Notebook helps friends keep in touch over the miles

Published 12:00 am Thursday, September 14, 2006

Many people live in the same state, the same county, and the same city all of their lives. They are surrounded by family, co-workers, friends and loved ones they see every day.

Some people will say this is a blessing for them and their lives; others won't.

The other half of the population move from their hometown; they settle in one area for a certain amount of time, and, for whatever reason, they move to another area, be it another county, state or country.

The ties that are formed when one lives in more than one city are just as real, and can be just as strong as those ties that are formed when a person lives in one place his or her entire life. That may seem hard to believe, but I am sure there are plenty of people who will attest to that fact.

I have found that it doesn't really matter where one lives, or for how long he or she lives in one location- those ties are there. When your path crosses with that of another person's who becomes a close friend, you realize that your life history would not be complete without that other person in it.

I recently read where &#8220maintaining a relationship with those who matter to us can be summed up in one word - agape.”

Agape, or unconditional, love is spoken of in the Bible. If we love someone with an agape-type love, it doesn't matter that we no longer live and exist in the same physical area. We can be miles and miles and hours and hours apart, and we still carry that person around with us in our hearts.

With agape love, relationships can survive misunderstandings, forgetfulness and hurt feelings.

In today's hectic world, we have cell phones, emails, text messaging and instant messaging available to us to help us keep in touch. However, to actually take the time to sit down and write a letter or buy a card from a store and drop it off at the post office really says something about the importance of the relationship.

One of my best friends from Georgia recently sent me an old-fashioned, agape-style way of keeping in touch that I would like to share with you. I haven't been able to see her but once in over two years, but we have the kind of relationship where you pick up right in the middle of the sentence where you left off from the last time you saw each other. And that's a wonderful thing to have.

She began sending me a notebook filled with newspaper clippings, articles, movie clippings-anything that she was thinking of at the time and that she thought I would enjoy reading. She wrote in it just like a diary. She would stop, put it down for a couple of days, and then begin writing again just as if she were talking to me.

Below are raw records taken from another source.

DFT results

When Ta2WNb2 in I4mm is calculated with PBEsol, the DOS near E_F (about ±0.2 eV) is 1.113 states/eV per atom, the arithmetic mean of the Voigt and Reuss shear moduli is 52.06 GPa, the E_Hill is 144.5 GPa, the C11 is 305.2 GPa, the C12 is 175.0 GPa and the C13 is 168.3 GPa.
When Ga4AlNSb4 in R3m is calculated with SevenNet-0 (machine-learned potential), the ΔH_f is 0.03 eV atom⁻¹.
When HfO2 in P42/nmc (+1% uniaxial strain along [110]) is calculated with r2SCAN, the energy relative to the unstrained structure is 1.575 meV/atom and the uniaxial tensile stress (negative in compression) is 4.556 GPa.
When MoIr5 in Cmmm (at a pressure of 16 GPa) is calculated with HSE06, the DOS near E_F (about ±0.2 eV) is 0.479 states/eV per atom.
When Sc2GeTe in R-3m is calculated with PET-OMat-S (machine-learned potential) (remark: without LO-TO splitting), the maximum zone-center phonon frequency (no LO-TO splitting) is 243 cm-1.
When Sc3IrIn2Al3 in P-62m is calculated with PBEsol, the electrical resistivity at 300 K is 25.7 μΩ-cm.
We ran LDA on Zr2Se in P-3m1 and found that its atomic volume is 20.8 Å³ per atom. When Zr2Se (Pnnm) is measured, the volume is 19.98 Å³/atom (diffraction).
When HfGa2Al3 in P-4m2 is calculated with SevenNet-0 (machine-learned potential), the lowest zone-center optical phonon frequency (negative if imaginary) is 61.47 cm-1.
We ran HSE06+D3(BJ) on Ta4Se3S5 in P3m1 and found that its ΔH_f is -1.12 eV atom⁻¹.
When BaMgO2 in P4/nmm is calculated with EV93 (remark: doubtful), the directionally averaged hole effective mass (harmonic mean) is 1.565 m₀.
We ran r2SCAN on BaGa2Te4 in P4/nbm and found that its lowest zone-center optical phonon frequency (negative if imaginary) is 31.29 cm-1, its κ_l,avg (300 K) is 1.742 W/m-K, its κ_L (⊥ c, 300 K) is 1.234 W/m-K, its phonon thermal conductivity along the c-axis at 300 K is 2.760 W/m-K and its orientation-averaged phonon thermal conductivity at 300 K for isotopically pure material is 1.768 W/m-K.
We ran WC on CdCo3O4 in R-3m (remark: not the ground state) and found that its net magnetic moment μ is 1.11 μB/atom.
We ran SCAN+rVV10 on Be2Si2P3Sb in C2 and found that its atomic volume is 18.2 Å³ per atom.
When Sc2O2Se in P-3m1 is calculated with AM05, the lowest zone-center optical phonon frequency (negative if imaginary) is 147.5 cm-1.
We ran PBEsol on GdIr3Pt2 in Cmmm and found that its calculated bandgap energy is 0.00 eV.
We ran M05 on InAlB2N4 in Pm (at the lattice parameters of GaAlB2N4) and found that its calculated direct gap E_g,dir is 4.998 eV.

DFT results

r2SCAN meta-GGA predicts that ZrCoSn (P-62m) has a magnetic moment of 0.00 μB/atom.
r2SCAN meta-GGA gives B2 HfN a magnetic moment of 0.07 μB/atom.
DFT (PBE) gives Cs3RbTe (Pm-3m) a magnetic moment of 0.00 μB/atom.
DFT-LDA predicts that Ti6InPbN (P4mm) has a magnetic moment of 0.00 μB/atom.
r2SCAN meta-GGA predicts that Lu2MgTiO6 (C2/m) has a magnetic moment of 0.00 μB/atom.
r2SCAN meta-GGA predicts that β-MnGa2S4 has a magnetic moment of 0.00 μB/atom.
r2SCAN+U predicts that CuMn2F6 (Cmc2_1) has a magnetic moment of 1.00 μB/atom.
r2SCAN+rVV10 predicts that NaNi2AlO6 (P2/m) has a magnetic moment of 0.00 μB/atom.
r2SCAN meta-GGA predicts that Sr2Ru2O7 (Fd-3m) has a magnetic moment of 0.00 μB/atom.
r2SCAN meta-GGA gives CsRhHgAs (P4/nmm) a magnetic moment of 0.00 μB/atom.
r2SCAN meta-GGA predicts that Pr3RuI3 (P21/m) (remark: 4f moments left out) has a magnetic moment of 0.00 μB/atom.
r2SCAN meta-GGA predicts that KCrP2Se7 (C2) has a magnetic moment of 0.00 μB/atom.
r2SCAN meta-GGA gives Lu2Ir3B6 (Cmmm) a magnetic moment of 0.00 μB/atom.
r2SCAN+rVV10 gives TiMnSb2 (P-3m1) a magnetic moment of 1.10 μB/atom.
r2SCAN meta-GGA gives ZrSeCl2 (Pnma) a magnetic moment of 0.00 μB/atom.
r2SCAN meta-GGA gives BaAuRuO5 (Imma) a magnetic moment of 0.00 μB/atom.
HSE06 hybrid DFT predicts that Lu3Zn3Ge2TaO14 (P321) has a magnetic moment of 0.00 μB/atom.
r2SCAN meta-GGA gives body-centered cubic Pb a magnetic moment of 0.00 μB/atom.
r2SCANh predicts that CsSH (I4/m) has a magnetic moment of 0.00 μB/atom.
r2SCAN meta-GGA predicts that Pa3ZrS4 (R-3m) (remark: the magnetic order is undecided) has a magnetic moment of 0.05 μB/atom.
r2SCAN meta-GGA gives ThSbN (I4_1/amd) a magnetic moment of 0.04 μB/atom.
DFT (PBE) predicts that BiAlSiO5 (C2/c) has a magnetic moment of 0.00 μB/atom.
r2SCAN meta-GGA gives Cu3PS4 (I-42m) a magnetic moment of 0.00 μB/atom.
r2SCAN meta-GGA predicts that Ba2Pt8Ag2Zn7 (C2/m) has a magnetic moment of 0.00 μB/atom.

Crystal; Space group; Theory; Formation energy [eV/atom]; experimental value
InGaSe3; P61, No. 169; r2SCAN+rVV10; -0.7; -
YbGa2N2; P63/mmc, No. 194; DFT-r2SCAN; -0.8; -
CaZrN2; R-3m, No. 166; DFT-r2SCAN; -1.8; -
Th2CoB10; Pbam, No. 55; DFT-r2SCAN; -0.6; -
NaSr3Ta4O12; Im-3, No. 204; DFT-r2SCAN; -3.1; -
Ba2YVO6; Fm-3m, No. 225; DFT-r2SCAN; -3.2; -
hematite (Fe2O3); -; r2SCAN+U; -1.7; formation enthalpy -824 kJ/mol (trigonal)
ScCu3Ga2; P63/mmc, No. 194; DFT-r2SCAN; -0.3; -
LiGa3As2Se2; P-4m2; r2SCAN+rVV10; -0.7; -
Ti4V4Fe15Si9; R3m; DFT-r2SCAN; -0.4; -
SrCaTe2; R-3m, No. 166; DFT-r2SCAN; -2.0; -
IrIn2; Fddd, No. 70; DFT-r2SCAN; -0.3; -
MgAu2O4; C2221, No. 20; DFT-r2SCAN; -1.0; -
LiY2AlB8; Amm2, No. 38; DFT-PBEsol; -0.5; -
WSeS; Pnnm, No. 58; r2SCAN+D4; -0.8; -
AgGaGeSiAs4; I-4; DFT-r2SCAN; -0.1; -
HgMo6S8; R-3; DFT-r2SCAN; -0.7; -
CaThV2O8; I-4m2; r2SCAN+U; -3.2; -
Ca2H2Te; P-3m1, No. 164; r2SCANh; -1.1; -
Cu4SiAsSe4; I-4; DFT-r2SCAN; -0.2; -
LaAlN2; P21/c; DFT-HSE06; -1.4; -
Ni5GeO4(BO3)2; Pnma; r2SCAN+U; -1.8; -
NaSrCaAu2; P42/mnm; DFT-r2SCAN; -0.6; -
AcBr2F; R3m; vdW-DF-cx; -2.8; -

Task: estimate the HSE06 hybrid DFT result for Ag<sub>2</sub>TlAlS<sub>4</sub> (I-4).
Answer: effective mass of electrons 0.20 m0

Task: estimate the r2SCAN meta-GGA result for MgZn<sub>3</sub>Ge<sub>2</sub>Si<sub>2</sub>O<sub>12</sub> (P1).
Answer: effective mass of electrons 0.38 m0

Task: estimate the DFT (PBEsol) result for Ca<sub>2</sub>PdH<sub>4</sub> (I4/mmm).
Answer: effective mass of electrons 0.20 m0

Task: estimate the DFT-LDA result for CoAsO4 (C2/m).
Answer: effective mass of electrons 1.05 m0

Task: estimate the HISS+SOC result for a 2D form of HfZr<sub>2</sub>S<sub>3</sub>Se<sub>3</sub> (R3) (1-layer-thick film).
Answer: effective mass of electrons 0.43 m0

Q: What does r2SCAN+D4 give for BaSr<sub>4</sub>O<sub>5</sub> (C2/m) (remark: doubtful)?
A: The effective mass of electrons is 0.53 m0.

Q: What does DFT (PBEsol) give for Ba<sub>2</sub>PoMnO<sub>6</sub> (Fm-3m) (remark: not the ground state)?
A: The effective mass of electrons is 0.33 m0.

Q: What does HSE12s give for Ra<sub>2</sub>TlTaO<sub>6</sub> (Fm-3m)?
A: The effective mass of electrons is 0.35 m0.

Q: What does r2SCAN+D3(BJ)+SOC give for a sheet of Hf3Zr2S4Se6 (Cm) (2 layers) (remark: doubtful)?
A: The effective mass of electrons is 0.41 m0.

Q: What does DFT (PBEsol) give for K<sub>3</sub>RbAl<sub>4</sub>As<sub>4</sub>O<sub>2</sub> (P1) (remark: doubtful)?
A: The effective mass of electrons is 0.21 m0.

Task: estimate the MVS result for Ca<sub>3</sub>NbVO<sub>8</sub> (Cm) (remark: doubtful).
Answer: effective mass of electrons 4.49 m0

Task: estimate the r2SCAN+D3(BJ)-ATM result for Sc<sub>3</sub>GaAlN<sub>5</sub> (Imm2).
Answer: effective mass of electrons 0.37 m0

| crystal | symmetry | method | remark | net spin moment [Bohr magnetons per atom] |
|---|---|---|---|---|
| Al<sub>3</sub>BN<sub>4</sub> | Cm, monoclinic | HSE | - | 0.0 |
| HfRhGa | Pnma | r2SCAN+rVV10 | - | 0.0 |
| SrGeTeO<sub>6</sub> | P312, trigonal | GGA-PBEsol | - | 0.0 |
| CdLiRbSe<sub>2</sub> | I-4m2, tetragonal | r²SCAN | - | 0.0 |
| Li<sub>6</sub>TeO<sub>6</sub> | R-3, rhombohedral | r²SCAN | - | 0.0 |
| AgAsSe2 | R-3m | r2SCAN+rVV10 | - | 0.0 |
| KSnSO<sub>4</sub>F | P-1, triclinic | r2SCAN+rVV10 | - | 0.0 |
| SnZnSm | P6<sub>3</sub>/mmc, hexagonal | r²SCAN | 4f moments left out | 0.0 |
| Ga2TiO5 | Cmcm | HSEsol | - | 0.0 |
| CuKTe | P6<sub>3</sub>/mmc, hexagonal | HSE | - | 0.0 |
| SnCdAg<sub>2</sub>Te<sub>4</sub> | I-4, tetragonal | HSEsol | - | 0.0 |
| GaTa<sub>4</sub>C<sub>3</sub> | P6<sub>3</sub>/mmc, hexagonal | r²SCAN | - | 0.0 |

| Crystal | Space group | Case | Functional | Formation energy with Fermi level in mid gap [eV] |
|---|---|---|---|---|
| orthorhombic CdZn4Te4S | Imm2, No. 44 | N-for-S substitution, optimal growth conditions for forming the defect | r2SCAN+rVV10 with HSE06 band edges | 1.38 |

Simulation summary

[HSE06] lutetium scandium indium nitride LuScIn₂N₄ (I4/mmm, no. 139), at 8 GPa: average volume per atom = 12.0 Å3/atom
Simulation summary

r2SCAN+D3(BJ) gives a nanosheet of PdBr3 (space group C2/m) (layer count 1) a cleavage energy E_cl of 0.32 J m-2.

r2SCAN+D3(BJ)-ATM+SOC gives a sheet of TiTe2 (space group P63mc) (1 layer) a cleavage energy E_cl of 0.32 J m-2.

rVV10 gives a nanosheet of hafnium disulphide (space group R-3m) (4 monolayers) a cleavage energy E_cl of 0.39 J m-2.

r2SCAN+D3(BJ) predicts that a nanosheet of cadmium(II) bromide (space group R-3m) (layer count 1) has a cleavage energy E_cl of 0.20 J m-2.

PET-MAD-S 1.6+D3(BJ) (machine-learned potential) predicts that a nanosheet of tellurium trioxide (space group C2/m) (3 monolayers) has a cleavage energy E_cl of 0.22 J m-2.

DFT-LDA gives a nanosheet of ordered Zr0.25Ti0.75Te2 (space group R-3m) (2 monolayers) a cleavage energy E_cl of 0.22 J m-2.

r2SCAN+D3(BJ) predicts that a nanosheet of ordered ZrS1.5Se0.5 (space group C2/m) (layer count 1) has a cleavage energy E_cl of 0.31 J m-2.

r2SCAN+D3(BJ) gives a nanosheet of CaPS3 (space group R-3) (layer count 1) a cleavage energy E_cl of 0.25 J m-2.

r2SCAN+D3(BJ) predicts that a nanosheet of Nb3TeCl7 (space group P-3m1) (2 monolayers) has a cleavage energy E_cl of 0.28 J m-2.

r2SCAN+rVV10 gives a nanosheet of Mo3S2SeTe3 (space group Cm) (2 monolayers) a cleavage energy E_cl of 0.41 J m-2.

HSE06+D3 predicts that a nanosheet of MoSSe (space group Pmmn) (layer count 1) has a cleavage energy E_cl of 0.35 J m-2.

HSE06+D3 gives a sheet of N2S3Cl2 (space group P21) (2 layers) a cleavage energy E_cl of 0.20 J m-2.

PBEsol+D3(BJ) predicts that a nanosheet of La2GeI2 (space group R-3m) (layer count 1) has a cleavage energy E_cl of 0.50 J m-2.

DFT-LDA predicts that a nanosheet of CaBiBS4 (space group C2/m) (layer count 1) has a cleavage energy E_cl of 0.33 J m-2.

rVV10 gives a nanosheet of ordered In0.625Ga0.375Te0.25Se0.75 (space group Cm) (2 monolayers) a cleavage energy E_cl of 0.33 J m-2.

rev-vdW-DF2 gives a nanosheet of YZnPS (space group R-3m) (layer count 1) a cleavage energy E_cl of 0.33 J m-2.

r2SCAN+D3(BJ) gives a sheet of ZrSnSe4 (space group C2/m) (1 layer) a cleavage energy E_cl of 0.31 J m-2.

r2SCAN+D3(BJ) predicts that a nanosheet of BiIn3Sb2Te9 (space group Cm) (2 monolayers) has a cleavage energy E_cl of 0.32 J m-2.

r2SCAN+D3(BJ) predicts that a sheet of ScSe5 (space group Cmcm) (1 layer) has a cleavage energy E_cl of 0.30 J m-2.

HSE06+D3 gives a nanosheet of NaCN4H3O (space group Pmma) (layer count 1) a cleavage energy E_cl of 0.87 J m-2.

rVV10 gives a nanosheet of lead(II) iodide (space group P3m1) (4 monolayers) a cleavage energy E_cl of 0.27 J m-2.

DFT-LDA predicts that a nanosheet of Mg2Al2S3Te2 (space group P-3m1) (layer count 1) has a cleavage energy E_cl of 0.15 J m-2.

r2SCAN+D3(BJ) gives a nanosheet of InGa5Se5S (space group Cm) (2 monolayers) a cleavage energy E_cl of 0.28 J m-2.

r2SCAN+D3(BJ) predicts that a nanosheet of strontium hydride iodide (space group P4/nmm) (layer count 1) has a cleavage energy E_cl of 0.26 J m-2.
Formula & Symmetry & System & Method & Remark & Result \\
\hline
tetragonal Li2AlInTe4 & I-4, no. 82 & - & MACE-MPA-0 (machine-learned potential) & - & transverse sound velocity vt of the polycrystalline aggregate 1.706 km/s; θD from elastic constants 178.7 K \\
orthorhombic NbWMo2S8 & Pmm2, no. 25 & neutral S-site vacancy (site 4 of 4), 24-atom cell, μi = μi(pure element) & r2SCAN+rVV10 & doubtful: it includes the strain energy of another functional's geometry & defect formation enthalpy ΔHf 3.19 eV \\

Computed values

Ga₄TeSe₃ (space group P6₃mc, #186), absolute temperature 600 K | r²SCAN+rVV10 | wavenumber below which vibrational modes carry 50% of the heat current: 52 1/cm | wavenumber below which vibrational modes carry 90% of the heat current: 90 1/cm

formula	space group	case	measured	theory	computed energy band gap [eV]
ferroelectric LiNbO3	R3c	+2.4% biaxial strain in the (11-20) plane	unstrained LiNbO3 (R3c): band gap 4.0 eV (approximate value)	GGA-PBE	3.5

{"compound": "InNi4Y", "space_group": "#216", "system": "N_{i} (q = 0), 24 atoms per supercell, pure elements as reference", "method": "hybrid DFT (HSE06)", "remark": "doubtful: it includes the strain energy of another functional's geometry", "formation energy [eV]": 0.94}
{"compound": "InZnAuBa", "space_group": "#160", "system": "Zn_{Au} (q = 0), 32 atoms per supercell", "method": "DFT (r2SCAN)", "density of electronic states g(E) within roughly 0.4 eV on either side of the Fermi level [states/eV per atom]": 0.621}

intermetallic NbRu2 (space group Immm); r²SCAN; K0: 255 GPa
S2SeTeTi2 (space group P3m1); BEEF-vdW (remark: without LO-TO splitting); highest-frequency Γ mode without LO–TO splitting: 349 1/cm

Now, it is my turn to fill several pages. I can paste pictures in the notebook, my thoughts on the latest movie I watched, and I can even include cartoons that I think she would laugh at.

Whoever receives the notebook with it completely filled first gets to keep it. Then, we start a new notebook.

I just thought I'd pass along a neat way to keep in touch with those we love but can't see every day.

Life is too short not to keep in touch.